WHAT YOU WILL DO >>
1: From the text on pressure and wind, please list every example of moving objects named in the parentheses after "This force causes moving objects".
2: According to the text on pressure and wind, what are the lines of constant pressure called?

SUPPLIED TEXT >>
=======
Surface maps usually have H's and L's at various locations. The H's and L's represent high and low pressure systems. On weather maps highs and lows are surrounded by lines called isobars. Isobars are lines of constant pressure; they connect every location that has the same value of pressure. When isobars are packed close together, the pressure is changing rapidly over a small distance. The closer the isobars are packed together, the stronger the pressure gradient (the rate of pressure change over a given distance.) Also, notice that (in the Northern Hemisphere) the wind blows clockwise around a high pressure system and also slightly outward from its center. Around a low pressure system, the wind blows counterclockwise and slightly in towards its center.

Pressure Gradient Force

The Pressure Gradient Force (PGF) arises due to differences in pressure within the atmosphere. In a physical sense, this force is trying to move air to eliminate pressure differences. The PGF causes air to flow from high pressure to low pressure. In the absence of any other forces, wind would blow directly from high to low pressure. The PGF also affects the speed of the wind. As the PGF becomes stronger (i.e. pressure changing rapidly with distance), the wind speed increases. When looking on a surface map, strong winds would occur in locations where the isobars are packed close together (strong PGF).

Coriolis Force

A complicated force that affects the wind is the Coriolis Force. The Coriolis Force is due to the earth's rotation. This force causes moving objects (i.e. air, planes, birds, etc) to deflect to the right of their motion in the Northern Hemisphere and to the left in the Southern Hemisphere. The Coriolis Force is strongest near the poles and zero at the equator. In most of the atmosphere, it is nearly equal and opposite the PGF. If the PGF and the Coriolis Force are exactly equal and opposite, the wind would blow parallel to isobars, with high pressure on the right.
=======
DATA EXTRACT >>
First-principles data

hexagonal-diamond Ge in P63/mmc (+4.5% shear strain between [1-100] and [0001]) was studied in GFN1-xTB (tight binding), where its wavenumber of the lowest-lying optical phonon at the Brillouin zone centre (negative if imaginary) equals 48.86 cm⁻¹.
Zr3Ge3N8 in R3, no. 146 ((0001) plane strained biaxially by +0.8%) was studied in PBEsol, where its calculated E_g equals 1.0 eV.
Within LAK, Hg3Te2S in P-3m1, no. 164 (remark: doubtful) is found to have a density of states within about 0.2 eV of the Fermi energy of 0.436 states/eV per atom.
aluminum arsenate in I-4, no. 82 (uniaxially strained by -1% along [001]) was studied in GW (G0W0@PBE), where its calculated smallest direct gap equals 7.709 eV.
Simulation summary

formula; space group; system; theory; remark; result; experimental value
orthorhombic C2Cl4N3P; Cmcm; at 1 GPa; rVV10; -; volume 18.0 A^3/atom; -
tetragonal intermetallic TiZnCd2; P4/mmm; constrained to the TiZnIn2 lattice; TM; -; "N(E) within ~0.2 eV of EF 0.925 states/eV per atom; mean magnitude of the group velocity on the Fermi surface 3.199 10⁵ m/s; highest spin magnetic moment among all atomic sites 0.033 μ_B"; -
orthorhombic manganese aluminum germanide; Pmmn; moments alternating up-down-up-down; PBEsol; doubtful; energy relative to the solution from a ferromagnetic initial guess 181.4 meV per Mn atom; -
orthorhombic hafnium zirconium vanadium nitride (Hf2ZrVN4); Pmmm; constrained to the Hf2ZrTiN4 lattice; r²SCAN; -; bulk modulus 261 GPa; -
triclinic intermetallic RuCo3NiAg3; P1; ordered P1 structure with 47% unlike-atom pairs; r²SCAN; doubtful; formation energy from the elements 0.32 eV/atom; -
ZrMo2Se8; P-3m1; -; HSEsol; -; theoretical bandgap 0.55 eV; -
SnGeSi4N8; Pm; -; GFN1-xTB (tight binding); -; electron band mass 1.52 m0; -
Ba2Pt3AgSn4; P-4m2; -; r²SCAN; -; "a-axis length 4.796 Å; lattice parameter c 10.74 Å; volumetric mass density 9.695 g cm⁻³; mean nearest-neighbour distance 2.898 Å"; -
rhombohedral MoTiCSi; R3m; at 3 GPa; r²SCAN; -; volume change -1.585 %; -
monoclinic Sn3SiS4Se4; P2/m; +1.5% isotropic strain within the (100) plane; HSE06+D3; -; volume 24.6 A^3/atom; -
monoclinic intermetallic Fe2Co3Ni4; C2/m; -; PBEsol; -; avg. NN distance at the Ni site (12 neighbors) 2.464 Å; -
tetragonal potassium barium platinum oxide (KBa2PtO6); P4/mmm; -; PBEsol; doubtful; N(E) within ~0.2 eV of EF 1.085 states/eV per atom; -
rhombohedral B7N5P2; R3m; (11-20) in-plane biaxial strain of +1.5%, no out-of-plane cell relaxation; GFN1-xTB (tight binding); -; theoretical bandgap 0.83 eV; -
monoclinic magnesium cadmium zinc sulfide (Mg2Cd3ZnS6); P2/m; -2% uniaxial strain parallel to [001]; r²SCAN; -; "strain energy 2.572 meV per atom; σ_uniaxial (tensile > 0) -1.947 GPa"; -
trigonal tin scandium telluride (SnSc4Te7); P-3m1; -; vdW-DF2; -; electron band mass 1.04 m0; -
rhombohedral rubidium praseodymium sulfide (RbPrS2); R-3m; +1.5% isotropic strain within the (0001) plane; PBEsol; doubtful: the cell may not be fully relaxed; "lattice parameter c 22.46 Å; volumetric mass density 4.195 g cm⁻³; mean nearest-neighbour distance 2.960 Å; minimum first-shell distance around Pr 2.835 Å; longest Pr–X distance (X = first-shell neighbor) 2.835 Å; lattice strain Δd/d0 of the (0001) planes -0.897 %"; unstrained RbPrS2 (R-3m): a = 4.221, c = 22.897 Å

Simulation summary

Al₄AsSb₃ in P-4m2 (uniaxial strain ∥ [100]: -1%) was studied in DFT (r2SCAN) (remark: without LO-TO splitting), where its ω_max(Γ) equals 357 cm⁻¹.

SnMnCu₂SSe₃ in Cm was studied in DFT (PBEsol) (remark: without LO-TO splitting), where its ω_max(Γ) equals 308 cm⁻¹.

Within DFT (PBEsol), TiBa₃Se₅ in I4/mcm (remark: without LO-TO splitting) is found to have an ω_max(Γ) of 370 cm⁻¹.

Within PET-OMat-S (machine-learned potential), ZnSbTe in Pmn2₁ (remark: without LO-TO splitting) is found to have an ω_max(Γ) of 160 cm⁻¹.

ZnHg₃S₂Se₂ in Cmm2 was studied in PET-OMAD-S (machine-learned potential) (remark: without LO-TO splitting), where its ω_max(Γ) equals 275 cm⁻¹.

Hg₂SeS in C2/m (using the Pb₂SeS cell parameters) was studied in DFT (r2SCAN) (remark: without LO-TO splitting), where its ω_max(Γ) equals 334 cm⁻¹.

Within MACE-MPA-0+D3(BJ) (machine-learned potential), Ca2LaTaO6 in P21/c (remark: without LO-TO splitting) is found to have an ω_max(Γ) of 747 cm⁻¹.

Cu3NbS2Te2 in Cmm2 was studied in DFT (PBEsol) (remark: without LO-TO splitting), where its ω_max(Γ) equals 415 cm⁻¹.

Within MACE-MPA-0 (machine-learned potential), InHfTaC in P-3m1 (remark: without LO-TO splitting) is found to have an ω_max(Γ) of 540 cm⁻¹.

MgScSe2 in R-3m was studied in DFT (PBEsol) (remark: without LO-TO splitting), where its ω_max(Γ) equals 268 cm⁻¹.

InGaZnO4 in R3m was studied in DFT (r2SCAN) (remark: without LO-TO splitting), where its ω_max(Γ) equals 648 cm⁻¹.

Within PET-OMAD-S (machine-learned potential), SnAgF₆ in P-1 ((001) plane strained biaxially by -1.5%) (remark: without LO-TO splitting) is found to have an ω_max(Γ) of 579 cm⁻¹.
DFT results

When fluorite-type NiSi<sub>2</sub> is calculated with SCAN, the atomic volume is 13.0 Å3/atom. Experimentally, it has a volume of 13.17 Å³/atom (diffraction).
When SiO2 [P6222] is calculated with PBE+D3, the atomic volume is 14.1 Å3/atom. Experiment gives it a volume of 13.23 Å³/atom (diffraction).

DFT results

We ran DFT (r2SCAN) on tetragonal Ni4Ir [I4/m] and found that its theoretical density is 12.43 g/cm3, its formation energy ΔEcp relative to the most competing phases is 13 meV/atom, its cohesive energy per atom is 5.14 eV/atom and its density of states at the Fermi energy is 1.25 per eV per atom.

When AgHg2AlS4 [I-42m] (temperature: 300) is calculated with Boltzmann equation in the hybrid HSE06, the HSE06-BTE ⟨κl⟩ at 300 K is 0.847 W m-1 K-1, the min. principal κL (300 K, BTE, HSE06) is 0.75 W m-1 K-1, the lattice thermal conductivity anisotropy ratio κ_max/κ_min at 300 K (BTE, HSE06) is 1.20, the HSE06-BTE average phonon linewidth normalized by frequency at 300 K is 5.43 % and the coherence (tunnelling) conductivity normalised to total κL at 300 K (HSE06 + BTE) is 15.22 %.

When the (111) surface plane of orthorhombic Zr3S4 [Cmmm] is calculated with DFT (r2SCAN), the specific surface energy is 0.78 J/m2.

We ran an optimally tuned hybrid (PBE-based) on triclinic Ge(OH)Br [P-1] and found that its optimally tuned short-range exact-exchange fraction is 38.7 % and its mean-square spread of the Wannier orbital chosen for optimal tuning is 1.90 Å².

First-principles data

Formula & Space group & System & Method & Remark & Highest zone-center phonon frequency [cm-1] \\
\hline
Sr2IrRuFe2Si4 & C222, orthorhombic & - & r²SCAN & doubtful; without LO-TO splitting & 422 \\
AlPO4 & P21 & +2.4% biaxial strain in the (001) plane, other dimensions held & PET-OMat-S (machine-learned potential) & without LO-TO splitting & 1242 \\
W2Cu & P-3m1, trigonal & - & SevenNet-0 (machine-learned potential) & without LO-TO splitting & 196 \\
Be2CuAlTe4 & I-42m, tetragonal & at a pressure of 3 GPa & r²SCAN & without LO-TO splitting & 492 \\
LaY2Al9 & R-3m, rhombohedral & - & GGA-PBEsol & without LO-TO splitting & 382 \\
HfZrRu2As2 & P-4m2 & - & PET-OMAD-S (machine-learned potential) & without LO-TO splitting & 206 \\
Ta2Mo2CN & P-3m1, trigonal & - & HSE & without LO-TO splitting & 698 \\
Zr3Ti3CuSe2 & P-62m & - & SevenNet-0 (machine-learned potential) & without LO-TO splitting & 211 \\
DFT results

Formula  Symmetry  System  Method  Adsorption energy of H by a learned potential, on a structure that it relaxed and DFT didn't [eV]  Adsorption energy of Cl by a learned potential, on a structure that it relaxed and DFT didn't [eV]  Adsorption energy of H less that of Cl by a learned potential, on a structure that it relaxed and DFT didn't [eV]
Ni6AuGe2(0001) surface  #164  slab: large  learned potential, on a structure that it relaxed and DFT didn't  -0.89  -1.58  0.69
PBEsol ΔSCF on r2SCAN+rVV10 geometries gives a surface Ni atom (bonded to 6 Al and 4 Ni, and to O of the adsorbate; 0.2 Å below the adsorbate-free surface's top heavy atom) beside reacted CO2 (split into O (on Al and Ni) and CO (on Ni)) on clean (110)-oriented NiAl surface (adsorption density 1.08 nm⁻²) (remark: its lab check passed, but had no case like this; other products may be lower) a core-level Ni 2p3/2 binding energy (from the Fermi level, calibrated to one measured line) of 852.48 eV and a core-level Ni 2p3/2 binding-energy shift (relative to the substrate's own line) of -0.39 eV.

RPBE ΔSCF on r2SCAN+rVV10 geometries gives a surface Ni atom (bonded to 4 Si, and to F of the adsorbate; 0.1 Å above the adsorbate-free surface's top heavy atom) beside intact adsorbed MoF6 on clean NiSi(010) surface (indexed in Pnma with b as the shortest axis) (adsorption density 0.89 nm⁻²) (remark: its lab check passed, but had no case like this; the thin slab distorts; the surface is metastable, as it has a lower form; partly dissociated, with a bond stretched by over 18%; its calibration, in a metal, may not carry over; at best metastable, as a reacted form is lower) a core-level Ni 2p3/2 binding energy (from the Fermi level, calibrated to one measured line) of 852.72 eV.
=======
PER-TASK OUTPUTS >>
1:
- air
- planes
- birds

2: Isobars